Still, not everyone is keen on supporting businesses that hire refugees. Earlier this year, for example, when Starbucks committed to hiring 10,000 refugees in its stores worldwide, hundreds announced via Twitter that they would be boycotting the coffee company. "While President Trump is working to get American jobs, Starbucks CEO wants to hire 10,000 refugees. What about us?" one incensed user wrote.

Eat Offbeat says it hasn't run into too much criticism--beyond the occasional Facebook comment. Still, as it considers expanding to new markets across the U.S., this could be a barrier to growth.

In the future, in addition to considering franchising, the company is looking to sell packaged products in bulk, such as baklava.
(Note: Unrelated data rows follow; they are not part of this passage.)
Simulation summary

Task: estimate the r2SCAN result for orthorhombic CaMnO$_{3}$ [Pnma, #62] (AFM, alternating (001) planes).
Answer: density ρ 4.606 g/cm3 and mean NN distance 1.980 angstrom

Q: What does PBE+D3(BJ) give for orthorhombic InAlAsBi [Pmm2, #25]?
A: The lowest q = 0 optical phonon frequency ν$_{opt}$ (minus sign if imaginary) is 45.81 cm-1.

Q: What does PBE give for tetragonal BaZrO$_{2}$Cl$_{2}$ [P4mm, #99] (at p = 16 GPa) (remark: doubtful)?
A: The harmonic average of the effective mass of holes over crystal directions is 1.486 m₀.

Task: estimate the SevenNet-l3i5 (machine-learned potential) result for trigonal Ba$_{3}$ZrSn$_{2}$O$_{9}$ [P-3m1, #164].
Answer: lowest q = 0 optical phonon frequency ν$_{opt}$ (minus sign if imaginary) 91.56 cm-1

Task: estimate the PBE+D3(BJ) result for monoclinic W$_{3}$MoSe$_{6}$Te$_{2}$ [Pm, #6] (-2.4% isotropic strain within the (001) plane).
Answer: harmonic average of the effective mass of holes over crystal directions 0.617 m₀, strain energy 16.68 meV per atom and mean in-plane normal stress in the tension-positive convention -5.442 GPa

Q: What does PET-OMat-S (machine-learned potential) give for Na2MoCl3Br3 [R3m]?
A: The lowest q = 0 optical phonon frequency ν$_{opt}$ (minus sign if imaginary) is -52.73 cm-1.

Task: estimate the r2SCAN result for orthorhombic In$_{3}$P$_{2}$Sb [C222, #21] (remark: doubtful: it includes the strain energy of another functional's geometry).
Answer: E$_{form}$ -0.28 eV per atom

Q: What does PBE give for monoclinic In$_{2}$GaAl$_{3}$As$_{6}$ [Cm, #8] (+1% isotropic strain within the (010) plane)?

And earlier this month, it launched a Kickstarter campaign to produce a cookbook. (In just over one week, Eat Offbeat exceeded its goal of $50,000. As of publication, it's raised more than $84,000 with nine days left to go.)

In the current political climate, as many have taken issue with Trump's so-called "Muslim ban," the founders admit that running this business isn't easy. "It is emotional, because there is a lot of ignorance, and people do not have the opportunity to meet these immigrants," says Kahi.

There are, of course, upsides. "[Our workers] enjoy being here," he adds, "because for once, they are doing something from their home country and New Yorkers are adapting."